> _EXERCISE DESCRIPTION_
Write out, word for word, only the data from its first line to the line containing "rhombohedral potassium magnesium".

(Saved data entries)
· · · ·

Computed values

rhombohedral potassium magnesium cadmium antimonide (KMg2Cd2Sb3) (#166) by DFT-HSE06 => theoretical smallest direct gap 0.818 eV, hole mass (harmonic mean over directions) 0.141 m_e
tetragonal K4SSe (#123) by PET-OMat-S (machine-learned potential) => lowest optical phonon at the zone centre (negative if imaginary) 75.23 cm⁻¹, mean lattice thermal conductivity at 300 K 1.794 W/(m K), lattice thermal conductivity across the c axis at 300 K 1.929 W/(m K), lattice thermal conductivity along the c axis at 300 K 1.522 W/(m K), mean lattice thermal conductivity at 300 K with a single isotope of each element 1.805 W/(m K)
orthorhombic W4GeSi7 (#25) by SCAN (remark: doubtful: it includes the strain energy of another functional's geometry) => formation energy -0.23 eV per atom
tetragonal Pt2CoIn intermetallic (#123) by DFT-r2SCAN => formation energy -0.28 eV per atom
tetragonal Mg3Ga intermetallic (#139) by PBEsol+SOC => density of states within about 0.2 eV of the Fermi level 0.408 states/eV per atom
MgTe (P42/mnm), at 1.5 GPa by DFT-HSE06 => theoretical band gap 3.42 eV; vs experiment: MgTe (zincblende, F-43m) at ambient pressure: band gap = 3.4 eV (direct, low temperature)
Cu2O (P43212) by r²SCAN+rVV10 => volume 12.4 Å³ per atom; vs experiment: Cu2O (Pn-3m): volume = 12.96 Å³/atom (diffraction)
monoclinic cadmium mercury zinc telluride (CdHg2ZnTe4) (#6) by AM05 (remark: doubtful: it includes the strain energy of another functional's geometry) => energy of mixing from Cd3ZnTe4 and Hg3ZnTe4 in the Pm structure 2.007 meV/atom
Nb5Ni (P4/mmm) by SevenNet-l3i5 (machine-learned potential) => volume 17.1 Å³ per atom; vs experiment: Nb5Ni (Fd-3m): volume = 16.44 Å³/atom (diffraction)
CdHg2STe2 (C222) by DFT-HSE06 => formation energy -0.24 eV per atom
rhombohedral Ta2W4Mo intermetallic (#166), -0.8% uniaxial strain along [0001] by DFT-HSE06 => density of states within about 0.2 eV of the Fermi level 0.302 states/eV per atom, energy relative to the unstrained cell 0.899 meV/atom, uniaxial stress, positive in tension -2.271 GPa
monoclinic strontium hafnium platinum oxide (Sr2HfPtO6) (#12) by RS-DDH => theoretical band gap 3.73 eV
trigonal Na3ClBr2 (#164) by DD-r²SCANH => theoretical band gap 7.41 eV
aluminum arsenide (AlAs), +1% biaxial strain in the (111) plane by PBEsol+D4 => volume 22.8 Å³ per atom; vs experiment: unstrained AlAs (F-43m): volume = 22.67 Å³/atom (diffraction)
Sr2Pb4Te5S (C2/m), on the lattice of Sr2Sn4Te5S by r²SCAN+rVV10 => theoretical smallest direct gap 1.515 eV
orthorhombic NiCu3Al2 intermetallic (#65) by DFT-r2SCAN (remark: without LO-TO splitting) => highest zone-center phonon 336 cm⁻¹
rhombohedral BaCuZnAl intermetallic (#160) by DFT-PBEsol => resistivity times mean free path, ρλ (mean over directions) 16.39 10⁻¹⁶ Ω m², resistivity times mean free path, ρλ (in the basal plane) 14.95 10⁻¹⁶ Ω m², resistivity times mean free path, ρλ (along c) 20.29 10⁻¹⁶ Ω m², Poisson's ratio (Hill average) 0.295, longitudinal speed of sound in a polycrystal 3.925 km/s, transverse speed of sound in a polycrystal 2.115 km/s
rhombohedral SrCO3 (#160), +2% uniaxial strain along [1-100] by PBEsol+D3(BJ) => volume 12.1 Å³ per atom; vs experiment: unstrained SrCO3 (Pnma): volume = 12.95 Å³/atom (diffraction)
rhombohedral NiAu2In4 intermetallic (#166) by PBEsol+DMFT => theoretical band gap 0.00 eV
tetragonal scandium indium yttrium nitride (Sc2InY2N5) (#107) by DFT-HSE06 => volume 12.9 Å³ per atom
rhombohedral Al5NP4 (#160) by DFT-HSE06 => volume 18.4 Å³ per atom
Ta2Nb2Co4Si3Ge (I-42m) by PET-OMat-S (machine-learned potential) => formation energy -0.57 eV per atom
tetragonal copper cadmium aluminum selenide (CuCd2AlSe4) (#121) by optB88-vdW (remark: doubtful: it includes the strain energy of another functional's geometry) => formation energy -0.62 eV per atom
coloradoite (HgTe), -1.2% biaxial strain in the (001) plane by DFT-PBEsol => volume 34.3 Å³ per atom; vs experiment: unstrained HgTe (F-43m): volume = 33.85 Å³/atom (diffraction)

Calculations on n-type conduction in monoclinic LaBi$_5$O$_9$ in Cm with r2SCAN + spin-orbit coupling yield a maximum PF/τ at room temperature of 6.1 ×10¹⁰ W/(m K² s), a maximum PF/τ at 600 K of 14 ×10¹⁰ W/(m K² s) and a maximum PF/τ at 900 K of 21 ×10¹⁰ W/(m K² s).
With r2SCAN + spin-orbit coupling, we obtain for holes in orthorhombic LiBaGe$_2$ in Pnma (remark: The undoped crystal's own electrons and holes change the coefficient by 10 μV/K or more up to 10²¹ per cm³ at 300 K, up to 10²¹ at 600 K and up to 10²¹ at 900 K, and the second set's often at heavier doping and lower temperature too. Those values hang on the overlap, and on giving electrons and holes the same relaxation time. r2SCAN can close a real gap. HSE06 gives these bands no gap) a maximum PF/τ at room temperature of 0.014 ×10¹⁰ W/(m K² s), a maximum PF/τ at 600 K of 0.081 ×10¹⁰ W/(m K² s) and a maximum PF/τ at 900 K of 0.34 ×10¹⁰ W/(m K² s).
With HSE06 + spin-orbit coupling, we obtain for n-type conduction in monoclinic ZnScF$_5$ in C2/c a maximum PF/τ at room temperature of 3.5 ×10¹⁰ W/(m K² s), a maximum PF/τ at 600 K of 10 ×10¹⁰ W/(m K² s) and a maximum PF/τ at 900 K of 16 ×10¹⁰ W/(m K² s).
Calculations on n-type conduction in monoclinic V$_2$O$_5$ in Cc with r2SCAN + spin-orbit coupling yield a maximum PF/τ at room temperature of 6.4 ×10¹⁰ W/(m K² s), a maximum PF/τ at 600 K of 16 ×10¹⁰ W/(m K² s) and a maximum PF/τ at 900 K of 21 ×10¹⁰ W/(m K² s).
With r2SCAN + spin-orbit coupling, we obtain for n-type conduction in orthorhombic La$_2$SnO$_2$S$_3$ in Pnma a maximum PF/τ at room temperature of 3.0 ×10¹⁰ W/(m K² s), a maximum PF/τ at 600 K of 11 ×10¹⁰ W/(m K² s) and a maximum PF/τ at 900 K of 18 ×10¹⁰ W/(m K² s).
With r2SCAN + spin-orbit coupling, we obtain for n-type conduction in tetragonal Zn$_2$SiSe$_4$ in I-42m a maximum S²σ/τ at room temperature for abs(S) ≥ 100 μV/K of 2.1 ×10¹⁰ W/(m K² s) and a maximum S²σ/τ at 600 K for abs(S) ≥ 100 μV/K of 5.8 ×10¹⁰ W/(m K² s).
Calculations on holes in tetragonal NdTe$_2$ in P4/nmm with r2SCAN + spin-orbit coupling (remark: The undoped crystal's own electrons and holes change the coefficient by 10 μV/K or more up to 10²⁰ per cm³ at 300 K, up to 10²¹ at 600 K and up to 10²¹ at 900 K, and the second set's often at heavier doping and lower temperature too. Those values, of which some even have their sign reversed, hang on the overlap, and on giving electrons and holes the same relaxation time. r2SCAN can close a real gap) yield a maximum PF/τ at room temperature of 0.032 ×10¹⁰ W/(m K² s), a maximum PF/τ at 600 K of 0.083 ×10¹⁰ W/(m K² s) and a maximum PF/τ at 900 K of 0.047 ×10¹⁰ W/(m K² s).
With r2SCAN + spin-orbit coupling, we obtain for holes in monoclinic Cu$_2$HfTe$_3$ in C2/m (remark: The undoped crystal's own electrons and holes change the coefficient by 10 μV/K or more up to 10¹⁹ per cm³ at 300 K, up to 10¹⁹ at 600 K and up to 10²⁰ at 900 K, and the second set's often at heavier doping and lower temperature too. Those values, of which some even have their sign reversed, hang on the gap, and on giving electrons and holes the same relaxation time. r2SCAN usually makes a gap too narrow. HSE06 gives these bands a gap of 0.41 eV) a maximum S²σ/τ at 600 K for abs(S) ≥ 100 μV/K of 7.3 ×10¹⁰ W/(m K² s) and a maximum S²σ/τ at 900 K for abs(S) ≥ 100 μV/K of 14 ×10¹⁰ W/(m K² s).
With HSE06 + spin-orbit coupling, we obtain for electrons in BaCu2SnSe4 in Ama2 a maximum S²σ/τ at room temperature for abs(S) ≥ 100 μV/K of 6.0 ×10¹⁰ W/(m K² s).
Calculations on n-type conduction in monoclinic Ag$_3$Rh(PO$_4$)$_2$ in C2/m with HSE06 + spin-orbit coupling yield a maximum PF/τ at room temperature of 12 ×10¹⁰ W/(m K² s), a maximum PF/τ at 600 K of 28 ×10¹⁰ W/(m K² s) and a maximum PF/τ at 900 K of 39 ×10¹⁰ W/(m K² s).
Calculations on electrons in Ga5P3Se3 in Pmm2 with r2SCAN + spin-orbit coupling yield a maximum PF/τ at room temperature of 13 ×10¹⁰ W/(m K² s), a maximum PF/τ at 600 K of 42 ×10¹⁰ W/(m K² s) and a maximum PF/τ at 900 K of 77 ×10¹⁰ W/(m K² s).
With HSE06 + spin-orbit coupling, we obtain for electrons in Zr2TiPd4Sb4 in I-42m a maximum PF/τ at room temperature of 13 ×10¹⁰ W/(m K² s), a maximum PF/τ at 600 K of 43 ×10¹⁰ W/(m K² s) and a maximum PF/τ at 900 K of 69 ×10¹⁰ W/(m K² s).
Calculations on holes in tetragonal Ca$_2$SeS in P4/nmm with r2SCAN + spin-orbit coupling yield a maximum PF/τ at room temperature of 5.1 ×10¹⁰ W/(m K² s), a maximum PF/τ at 600 K of 13 ×10¹⁰ W/(m K² s) and a maximum PF/τ at 900 K of 23 ×10¹⁰ W/(m K² s).
Calculations on holes in Zn3MoN4 in Pmn21 with r2SCAN + spin-orbit coupling yield a maximum S²σ/τ at room temperature for abs(S) ≥ 100 μV/K of 5.9 ×10¹⁰ W/(m K² s).
With HSE06 + spin-orbit coupling, we obtain for holes in SrAg2Te2 in P-3m1 a maximum S²σ/τ at room temperature for abs(S) ≥ 100 μV/K of 5.2 ×10¹⁰ W/(m K² s).
Calculations on holes in rhombohedral NaZr$_2$(PO$_4$)$_3$ in R-3c with HSE06 + spin-orbit coupling yield a maximum PF/τ at room temperature of 7.0 ×10¹⁰ W/(m K² s), a maximum PF/τ at 600 K of 12 ×10¹⁰ W/(m K² s) and a maximum PF/τ at 900 K of 13 ×10¹⁰ W/(m K² s).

[DFT-r2SCAN] tetragonal ScMn2Ga5 (P4/mmm): theoretical density = 6.66 g cm⁻³, ΔE vs. competing phases = 33 meV/atom, cohesive energy of the solid = 3.43 eV/atom, density of states at the Fermi energy = 0.46 per eV per atom
[DFT-r2SCAN] hexagonal LaIrSn (P-62m): theoretical density = 10.80 g cm⁻³, ΔE vs. competing phases = -57 meV/atom, cohesive energy of the solid = 5.66 eV/atom, density of states at the Fermi energy = 0.70 per eV per atom
[DFT-r2SCAN] hexagonal strontium digallide (P6/mmm): theoretical density = 4.90 g cm⁻³, cohesive energy of the solid = 3.09 eV/atom, density of states at the Fermi energy = 0.385 per eV per atom
[DFT-r2SCAN] tetragonal perovskite strontium stannate: theoretical density = 6.38 g cm⁻³, ΔE vs. competing phases = 7 meV/atom, cohesive energy of the solid = 5.19 eV/atom; vs measured: SrSnO3 (orthorhombic, Pnma): density = 6.56 g/cm³ (powder, X-ray density)
[DFT-r2SCAN] tetragonal CaY2O2 (I4/mmm): theoretical density = 3.15 g cm⁻³, ΔE vs. competing phases = 71 meV/atom, cohesive energy of the solid = 5.71 eV/atom, density of states at the Fermi energy = 0.57 per eV per atom
[DFT-r2SCAN] triclinic Mn4Al11 (P-1): theoretical density = 4.02 g cm⁻³, ΔE vs. competing phases = 9 meV/atom, cohesive energy of the solid = 3.72 eV/atom, density of states at the Fermi energy = 0.30 per eV per atom
[DFT-r2SCAN] cubic RbSrBO3 (P2_13): theoretical density = 3.36 g cm⁻³, ΔE vs. competing phases = 35 meV/atom, cohesive energy of the solid = 5.55 eV/atom
[DFT-r2SCAN] α-barium pentafluoroaluminate: theoretical density = 4.59 g cm⁻³, ΔE vs. competing phases = -6 meV/atom, cohesive energy of the solid = 5.50 eV/atom; vs measured: density = 4.53 g/cm³ (α, orthorhombic, powder)
[r2SCAN+rVV10] breyite (calcium metasilicate): theoretical density = 3.12 g cm⁻³, ΔE vs. competing phases = 8 meV/atom, cohesive energy of the solid = 6.43 eV/atom; vs measured: density = 2.899 g/cm³ (pseudowollastonite (triclinic), 298 K)
[DFT-r2SCAN] monoclinic HgCd2Te3 (Cc): theoretical density = 6.33 g cm⁻³, ΔE vs. competing phases = 4 meV/atom, cohesive energy of the solid = 2.01 eV/atom
[DFT-r2SCAN] monoclinic Ag2HgSiSeS3 (Cm): theoretical density = 5.56 g cm⁻³, ΔE vs. competing phases = 29 meV/atom, cohesive energy of the solid = 3.17 eV/atom
[vdW-DF-cx] NdOsBr (P-3m1): theoretical density = 8.28 g cm⁻³, ΔE vs. competing phases = 21 meV/atom, density of states at the Fermi energy = 0.45 per eV per atom
[DFT-r2SCAN] hexagonal Nb2Fe3Ga (P6_3/mmc): theoretical density = 8.43 g cm⁻³, ΔE vs. competing phases = 7 meV/atom, cohesive energy of the solid = 5.14 eV/atom, density of states at the Fermi energy = 0.98 per eV per atom
[DFT-r2SCAN] trigonal Li2CeN2 (P-3m1): theoretical density = 5.02 g cm⁻³, ΔE vs. competing phases = -145 meV/atom, cohesive energy of the solid = 4.46 eV/atom
[r2SCAN+rVV10] tetragonal In2Te (P4/nmm): theoretical density = 6.78 g cm⁻³, ΔE vs. competing phases = 110 meV/atom, cohesive energy of the solid = 2.78 eV/atom, density of states at the Fermi energy = 0.24 per eV per atom; vs measured: In2Te (phase not stated): density = 6.47 g/cm³
[r2SCAN+U] monoclinic Pb2CrF7 (P2_1/c): theoretical density = 6.96 g cm⁻³, ΔE vs. competing phases = -6 meV/atom
[r2SCAN+rVV10] monoclinic arsenic triselenide (C2/m): theoretical density = 5.31 g cm⁻³, ΔE vs. competing phases = 13 meV/atom, cohesive energy of the solid = 2.96 eV/atom; vs measured: As2Se3 (amorphous): density = 4.62 g/cm³ (bulk glass); As2Se3 (phase not stated): cohesive energy = 2.93 eV per atom (heats of formation)
[DFT-r2SCAN] rhombohedral HgAl2Sb2O7 (R32): theoretical density = 5.59 g cm⁻³, ΔE vs. competing phases = 221 meV/atom, cohesive energy of the solid = 4.64 eV/atom
[DFT-r2SCAN] rock-salt hafnium nitride: theoretical density = 13.80 g cm⁻³, ΔE vs. competing phases = 39 meV/atom, cohesive energy of the solid = 7.45 eV/atom, density of states at the Fermi energy = 0.30 per eV per atom; vs measured: density = 14 g/cm³ (theoretical density), cohesive energy = 7.57 eV per atom (cubic, atomization energy from thermochemical data at 298 K)
[DFT-r2SCAN] tetragonal Ta4Fe4Si7 (I4/mmm): theoretical density = 9.69 g cm⁻³, ΔE vs. competing phases = -8 meV/atom, cohesive energy of the solid = 6.02 eV/atom, density of states at the Fermi energy = 0.45 per eV per atom
[DFT-r2SCAN] hexagonal ThNi2H6 (P-62m): theoretical density = 8.17 g cm⁻³, ΔE vs. competing phases = 305 meV/atom, cohesive energy of the solid = 3.35 eV/atom, density of states at the Fermi energy = 0.39 per eV per atom
[DFT-r2SCAN] orthorhombic Mg2Pt4Si3 (Cmce): theoretical density = 10.80 g cm⁻³, ΔE vs. competing phases = 42 meV/atom, cohesive energy of the solid = 5.24 eV/atom, density of states at the Fermi energy = 0.32 per eV per atom
[r2SCAN+U] monoclinic MnSn(PO4)2 (P2_1/m): theoretical density = 4.07 g cm⁻³, ΔE vs. competing phases = 32 meV/atom
[DFT-r2SCAN] hexagonal ZrRh6Ge3P (P-6m2): theoretical density = 9.82 g cm⁻³, ΔE vs. competing phases = 32 meV/atom, cohesive energy of the solid = 5.58 eV/atom, density of states at the Fermi energy = 0.45 per eV per atom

crystal  symmetry  system  theory  remark  result
orthorhombic molybdenum monocarbide (MoC)  Cmcm  -  r²SCAN  -  atomic volume 11.3 Å^3/atom
Nb2AlSiGe  Imm2  -  PET-OMat-S (machine-learned potential)  -  Voigt–Reuss–Hill shear modulus 83.08 GPa; E_Hill 209.7 GPa; νH 0.262; polycrystalline longitudinal sound velocity 6.340 km/s; S-wave velocity of the polycrystalline material 3.601 km/s; Debye temperature (elastic) 470.6 K
CaLaIrCu  Amm2  -  r²SCAN  without LO-TO splitting  highest phonon wavenumber at q = 0 (without LO–TO splitting) 184 cm⁻¹
InGaS2Se  Cmc21  -2.25% uniaxial strain along [010]  LDA  -  lowest optical-branch frequency at the BZ center (negative for an imaginary mode) 41.19 cm⁻¹
rhombohedral CdSiCl6  R-3  -  PET-MAD-S 1.6+D3(BJ) (machine-learned potential)  -  Voigt–Reuss–Hill shear modulus 21.09 GPa; E_Hill 53.67 GPa; C11 64.20 GPa; C12 20.59 GPa; C13 26.25 GPa; C33 82.93 GPa
tetragonal TiAuIn2 intermetallic  P4/mmm  -2.4% uniaxial strain parallel to [001]  r²SCAN  -  atomic volume 19.0 Å^3/atom
monoclinic tetraarsenic pentasulfide (As4S5)  P21  with the lattice vectors of P4S5  DD-RSH-CAM  -  computed minimum vertical band gap 2.706 eV
tetragonal VIr2Zn intermetallic  P4/mmm  (001) biaxial strain, ε = +1%  PBEsol  -  atomic volume 13.6 Å^3/atom
orthorhombic Al3BP4  Pmm2  -  PET-MAD-S 1.6 (machine-learned potential)  -  E_form -0.51 eV per atom
monoclinic nickel silicide (Ni5Si)  C2/m  -  HSE06  -  computed electronic band gap 0.00 eV
tetragonal HfTiMoPd intermetallic  P4mm  -  rSCAN  doubtful: it includes the strain energy of another functional's geometry  E_form -0.45 eV per atom
orthorhombic ordered ScAl0.5Ga0.5  Amm2  -  r²SCAN  -  DOS near EF (about ±0.4 eV) 0.832 states/eV per atom; largest normal-mode wavenumber at the simulation cell's Brillouin-zone center 337.5 cm⁻¹
SrCa3S4  P4/mmm  +1.5% uniaxial strain along [110], other dimensions held  PBEsol  -  E(ε) − E(0) 2.062 meV atom⁻¹; σ (uniaxial, tension positive) 1.816 GPa
monoclinic In2Ga2PSbAs2  Pm  -  r²SCAN  -  lowest optical-branch frequency at the BZ center (negative for an imaginary mode) 54.11 cm⁻¹
tetragonal AlSi5Mo2Ru4  I4/mmm  -  HSE06  -  E_form -0.60 eV per atom
tetragonal Li4IrCu intermetallic  I422  -  PBEsol  -  DOS near EF (about ±0.2 eV) 0.286 states/eV per atom; C11 38.99 GPa; C12 43.58 GPa; C13 26.13 GPa; C33 170.8 GPa; C44 21.98 GPa
rhombohedral sodium zinc arsenide (Na4ZnAs2)  R-3m  (0001) in-plane biaxial strain of -2.4%, no out-of-plane cell relaxation  r²SCAN  -  E(ε) − E(0) 5.947 meV atom⁻¹; average in-plane stress (tensile positive) -1.572 GPa
tetragonal zirconium gallium selenide (ZrGaSe)  P4/nmm  -  PBEsol  -  atomic volume 18.7 Å^3/atom
triclinic Hg2AsI2  P-1  -  rev-vdW-DF2  -  computed electronic band gap 1.53 eV
Ga5As4Sb  Imm2  -  PBEsol  -  lowest optical-branch frequency at the BZ center (negative for an imaginary mode) 52.20 cm⁻¹
cubic barium ruthenium aluminum oxide (Ba2RuAlO6)  Fm-3m  -  PBEsol  not the ground state  computed electronic band gap 0.00 eV
Ti4S2Se5Te  P3m1  -  r²SCAN+rVV10  -  atomic volume 22.0 Å^3/atom
orthorhombic cesium rubidium lead chloride (CsRbPb2Cl6)  Pmn21  with the lattice vectors of CsRbPb2Br6  HSE06  -  computed electronic band gap 4.19 eV
Rb3ClBr2  Immm  -  r²SCAN  -  largest normal-mode wavenumber at the simulation cell's Brillouin-zone center 123.2 cm⁻¹
In5Ga2As3P4  R3m  -  PET-MAD-S 1.6 (machine-learned potential)  -  lowest optical-branch frequency at the BZ center (negative for an imaginary mode) 28.63 cm⁻¹; average lattice thermal conductivity at 300 K 18.14 W/m·K; κL (⊥ c, 300 K) 19.57 W/m·K; c-axis lattice thermal conductivity at 300 K 15.28 W/m·K; average lattice thermal conductivity of the isotopically pure crystal at 300 K 18.24 W/m·K
monoclinic Sr2PdIn3 intermetallic  Cm  -  PET-OMat-S (machine-learned potential)  -  Voigt–Reuss–Hill shear modulus 15.60 GPa; E_Hill 41.44 GPa; νH 0.328; polycrystalline longitudinal sound velocity 3.160 km/s; S-wave velocity of the polycrystalline material 1.599 km/s; Debye temperature (elastic) 174.9 K
orthorhombic NbMoAl intermetallic  Imma  -  PBEsol  without LO-TO splitting  highest phonon wavenumber at q = 0 (without LO–TO splitting) 514 cm⁻¹
Sc3CoAl4  Im-3m  -  r²SCAN  -  DOS near EF (about ±0.4 eV) 0.777 states/eV per atom; spin polarization ratio near the Fermi energy -35.90 %; maximum site-projected spin moment 1.923 μB
tetragonal lanthanum palladium gallium silicide (LaPdGa2Si)  I4mm  -  PET-MAD-S 1.6 (machine-learned potential)  -  atomic volume 19.3 Å^3/atom
PtAu5  C2/m  at 4 GPa  PET-MAD-S 1.6 (machine-learned potential)  -  lowest optical-branch frequency at the BZ center (negative for an imaginary mode) 59.84 cm⁻¹
hexagonal ordered Cu3Sn0.5Ge0.5  P-6m2  -  SevenNet-0 (machine-learned potential)  -  E_form 0.01 eV per atom
monoclinic Na4AuBr2Cl  P2/m  -  PBEsol  -  me* 0.34 m_0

· · · ·

> _YOUR RESPONSE_
Computed values

rhombohedral potassium magnesium cadmium antimonide (KMg2Cd2Sb3) (#166) by DFT-HSE06 => theoretical smallest direct gap 0.818 eV, hole mass (harmonic mean over directions) 0.141 m_e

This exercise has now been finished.